Egged on by much of the corporate media, ADQ leader Mario Dumont placed at the center of his 2007 campaign a xenophobic attack on religious minorities and immigrants, whom he claimed have been coddled by the state and constitute a potential threat to "Quebec values."

Both the PQ and Liberals have adapted to this right-wing campaign. PQ leader Pauline Marois has said that her party will strip newcomers to Quebec of certain political rights—including the right to stand in provincial and municipal elections and petition the National Assembly—if they don't pass a French-language proficiency test. Late last month, in preparation for calling the elections, the Liberals announced that henceforth immigrants to Quebec will be forced to sign a pledge avowing their support for "Quebec values," thus promoting the reactionary notion that immigrants are a threat.

The collapse in support for the ADQ underscores that its vote in 2007 was largely a protest against the two establishment parties. Indeed, as Quebecers have learnt more about the ADQ, including its advocacy of a two-tier healthcare system and close ties to the Harper Conservatives, its support has fallen sharply.

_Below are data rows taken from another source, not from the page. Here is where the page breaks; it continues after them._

Estimates for ideal, clean interfaces

At the ML-predicted r2SCAN+rVV10 level, a film of thorium(100) on KSmS2(0001) (remark: this method failed a lab check: work of separation) shows an ideal work of separation of 0.57 J m⁻².
According to ML-predicted r2SCAN+rVV10, a film of neodymium aluminate (11-20) on iron trigallide (101) has an ideal work of separation of 1.19 J m⁻².
At the ML-predicted r2SCAN+rVV10 level, a film of PtSb(10-11) on cubic niobium nitride (100) shows an ideal work of separation of 1.73 J m⁻².
According to ML-predicted r2SCAN+rVV10, a film of niobium(110) on Ti6O(10-10) has an ideal work of separation of 4.08 J m⁻².
According to ML-predicted r2SCAN+rVV10, a film of ditungsten boride (101) on barium fluoride (110) (remark: this method failed a lab check: work of separation) has an ideal work of separation of 0.95 J m⁻².
According to ML-predicted r2SCAN+rVV10, a film of silicon(100) on InGaN2(010) [wurtzite (10-10)] has an ideal work of separation of 2.15 J m⁻².
At the ML-predicted r2SCAN+rVV10 level, Pnma NiSi(011) on Pmn21 Cu2HgSiSe4(010) (remark: this method failed a lab check: work of separation) shows an ideal work of separation of 0.93 J m⁻².
According to ML-predicted r2SCAN+rVV10, a film of chromium germanium telluride (0001) on RbSmO2(0001) has an ideal work of separation of 0.39 J m⁻².
At the ML-predicted r2SCAN+rVV10 level, the titanium aluminide (101)–α-MoB-type molybdenum monoboride (110) interface (remark: this method has passed no lab check, and failed one on pairs that react) shows an ideal work of separation of 3.72 J m⁻².
According to ML-predicted r2SCAN+rVV10, a film of HfW2(100) on strontium telluride (100) (remark: this method failed a lab check: work of separation) has an ideal work of separation of 1.37 J m⁻².
According to ML-predicted r2SCAN+rVV10, a film of Fe3Al2Si4(021) on tungsten disilicide (001) has an ideal work of separation of 3.23 J m⁻².
At the ML-predicted r2SCAN+rVV10 level, a film of tantalum monoboride (001) on tantalum diarsenide (10-1) shows an ideal work of separation of 2.76 J m⁻².
According to ML-predicted r2SCAN+rVV10, the zirconium(0001)–C-terminated tungsten carbide-type tungsten carbide (0001) interface (remark: this method has passed no lab check, and failed one on pairs that react) has an ideal work of separation of 7.74 J m⁻².
According to ML-predicted r2SCAN+rVV10, a film of palladium(110) on iron diarsenide (101) (remark: this method failed a lab check: work of separation) has an ideal work of separation of 3.12 J m⁻².
According to ML-predicted r2SCAN+rVV10, a film of Nb2B3(010) on silver(100) has an ideal work of separation of 2.66 J m⁻².
According to ML-predicted r2SCAN+rVV10, a film of niobium diarsenide (20-1) on hafnium(0001) has an ideal work of separation of 4.15 J m⁻².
About these data: all values are estimated by a machine-learned model of the named method and are neither calculated nor measured. Some random noise has been added.

Note that the surrogate r2SCAN+rVV10 relaxed interfacial work of separation for the Cr(110)-on-N-terminated TaN(11$\bar{2}$1) (ε-TaN structure) interface carrying 0.75 ML of N (remark: this method has passed no lab check, and failed one on pairs that react) is about 1.51 J m-2.
The surrogate r2SCAN+rVV10 prediction for the interfacial work of separation of YF$_3$(010) (β-YF3 structure) covered first with Mn at an areal density of 2.4 nm^-2 and then with Cd(0001) (remark: this method failed a lab check: a work of adhesion's change between two substrates) is 0.44 J m-2.
The surrogate r2SCAN+rVV10 value of the film-substrate work of separation (including relaxation, with the impurity remaining on the surface where it is more stable) for Au(001) bonded to Pd$_2$Si(0001) (Fe2P structure) with F impurities at 5.5e14 cm⁻² in between (remark: this method has passed no lab check, and failed one on pairs that react) is 1.2 J m-2.
In the surrogate r2SCAN description of Cu(111) bonded to Ga$_2$O$_3$(100) (β-gallia structure) with a sheet density of 5.7e14 C atoms per cm² in between (remark: not checked against measurements), the work of adhesion (energy per area to part the interface into relaxed surfaces, leaving the impurity where the energy is lower) is about 0.07 J m-2.
Note that the surrogate r2SCAN+rVV10 relaxed film-substrate work of separation for Ag(001) deposited over 11.2 atoms/nm² of B on NbSi$_2$(11$\bar{2}$1) (C40 structure) (remark: this method has passed no lab check, and failed one on pairs that react) is 1.6 J m-2.
The surrogate r2SCAN relaxed work of separation for Pd(111) bonded to C-terminated WC(0001) (tungsten carbide structure) with an amount of H equivalent to 0.77 ML in between (remark: not checked against measurements) is about 0.8 J m-2.
[surrogate r2SCAN+rVV10] The work of separation (relaxed separated slabs minus the joined interface, per unit area, with the impurity on its preferred side) for the Ca(111)/Sc$_2$O$_3$(110) (bixbyite structure) boundary decorated with O at a coverage of 2/3 ML (remark: this method failed a lab check: a work of adhesion's change between two substrates) is 1.7 J m-2.
Here the impurity-modified work of separation for an interface holding S at 9.2 atoms per nm² between Al(001) and HfSi$_2$(111) (C49 structure) (remark: not checked against measurements) is given by surrogate r2SCAN as 0.8 J m-2.
Going by surrogate r2SCAN, the relaxed work of separation for the W(110)/HfO$_2$(210) (polar orthorhombic hafnia structure) junction incorporating H at 0.60 monolayer coverage (remark: not checked against measurements) should be 0.9 J m-2.
When Ag(001) on HfC(001) (rock salt structure) with 2/3 ML of B where the two meet (remark: not checked against measurements) is treated with surrogate r2SCAN, the relaxed separation work is 1.9 J m-2.
Note that the surrogate r2SCAN relaxed work of separation (cost per unit area of detaching the film, with the impurity on the more favourable face) for a layer of CuZn(110) on a substrate of CoSi$_2$(111) (fluorite structure) with O impurities at 2.0e14 cm⁻² sandwiched between them (remark: not checked against measurements) is about 1.7 J m-2.
With the surrogate r2SCAN functional, the interfacial work of separation (both surfaces relaxed, impurity retained by the one that binds it more strongly) for Cu(111) bonded to SnO$_2$(101) (rutile structure) with 4.9 atoms of O per square nanometre in between (remark: not checked against measurements) works out to 1.8 J m-2.
Machine-learning estimates, not calculations

crystal & method & remark & result \\
\hline
Pm-3m FeRh(100) on P63/mmc Ti2GaN(0001) & surrogate r²SCAN+rVV10 & - & separation work 4.34 J/m² \\
Cmc21 Rb2S3(110) on P-6m2 GaSe(0001) & surrogate r²SCAN+rVV10 & - & separation work 0.23 J/m² \\
Ru$_{2}$B$_{3}$(10$\bar{1}$2) [P6$_{3}$/mmc]/Ti$_{2}$AlN(10$\bar{1}$0) [P6$_{3}$/mmc] & surrogate r²SCAN+rVV10 & - & separation work 3.9 J/m² \\
Sr(111) on BeO(10−10) (wurtzite structure) & surrogate r²SCAN+rVV10 & this method failed a lab check: a work of adhesion's change between two substrates & ideal work of separation (W$_{sep}$) 0.51 J/m² \\
MoB$_{2}$(10$\bar{1}$4)–NiAl(110) interface & surrogate r²SCAN+rVV10 & this method has passed no lab check, and failed one on pairs that react & ideal work of separation (W$_{sep}$) 3.23 J/m² \\
ZnGa$_{2}$O$_{4}$(100) [Fd$\bar{3}$m]/PtP$_{2}$(100) [Pa$\bar{3}$] & surrogate r²SCAN+rVV10 & - & separation work 2.51 J/m² \\
MoC(10$\bar{1}$0)–CuAu(101) interface & surrogate r²SCAN+rVV10 & this method has passed no lab check, and failed one on pairs that react & ideal work of separation (W$_{sep}$) 2.95 J/m² \\
SrGa$_{4}$(112) [I4/mmm]/TiTc(100) [Pm$\bar{3}$m] & surrogate r²SCAN+rVV10 & - & separation work 3.48 J/m² \\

Surrogate-model predictions

Compound	Method	Remark	Work of separation [J m-2]
film of CuGaS2(110) (I-42d) on RbErO2(10-14) (R-3m)	ML-estimated r2SCAN+rVV10	-	0.8
film of MoP(10-10) (P-6m2) on NbRh3(100) (Pm-3m)	ML-estimated r2SCAN+rVV10	-	4.4
Fm-3m KI(100) on I-42m Zr3GeO8(001)	ML-estimated r2SCAN+rVV10	-	0.4
film of TbHg(111) (Pm-3m) on YAlO3(110) (Pnma)	ML-estimated r2SCAN+rVV10	this method failed a lab check: work of separation	1.9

A second factor in the ADQ's crisis is that the corporate media has deemed it too unstable and untested to be trusted with power. It is one thing to use the ADQ to push Quebec politics to the right, another to have it take the reins of power and risk inciting mass opposition through its unabashed promotion of social reaction.

The PQ has formed Quebec governments for 17 of the last 32 years, but since falling from power in 2003, it has been buffeted by crisis and divided internally over the extent to which it should emphasize the drive for independence and how it should "modernize" its purportedly "statist" program. 

Marois made no mention of the PQ's call for an independent Quebec in her opening election statement. Upon securing the party leadership, shortly after the PQ saw its share of the popular vote fall in the 2007 election to its lowest level since 1970, Marois forced through a change to the party program, rescinding a commitment to hold a referendum on Quebec sovereignty during the first term of a PQ government.

The PQ's founding in 1968 was spearheaded by a dissident pro-Quebec independence faction of the Liberal Party led by René Lévesque. A bourgeois party, the PQ has nonetheless postured, with the assistance of the union bureaucracy, as a party of the people, even at times claiming to have "a favorable prejudice for the workers."

In the 2003 and 2007 elections, masses of workers and young people deserted the PQ, having correctly drawn the conclusion from its right-wing governmental record that it is no less an establishment party than the Liberals. The union bureaucracy, by contrast, has intensified its collaboration with the PQ, creating a new vehicle the Syndicalistes et progressistes pour un Québec libre [Unionists and Progressives for a Free Quebec] to institutionalize its support for the PQ.

The unions will no doubt seek to rally support for the PQ on December 8, by claiming that the PQ will better protect working people from the impact of the developing slump. In fact, the PQ, with the full support of the unions, ruthlessly imposed the agenda of big business in the face of the so-called "deficit crisis" of the 1990s, imposing massive social spending cuts, eliminating tens of thousands of public sector jobs, and expanding workfare. And the PQ has continued to shift further right. In the weeks prior to the election call, it was vying with the Liberals to poach legislators from the right-wing populist ADQ.  

Two other parties are contesting the elections, the Green Party and Québec Solidaire. The former won 3.85 percent of the vote in the last election and the latter 3.26 percent. 

Québec Solidaire is a self-avowed left-wing, pro-Quebec independence party. It was created by a tiny fraction of the union bureaucracy, various community groups, and the petty bourgeois radical left. Its perspective is very much one of seeking to pressure the union bureaucracy and the big business PQ. In the recent federal election, it supported the "anybody but Harper" campaign of the Quebec unions, with many of its personnel openly advocating a vote for the PQ's sister party at the federal level, the Bloc Québécois.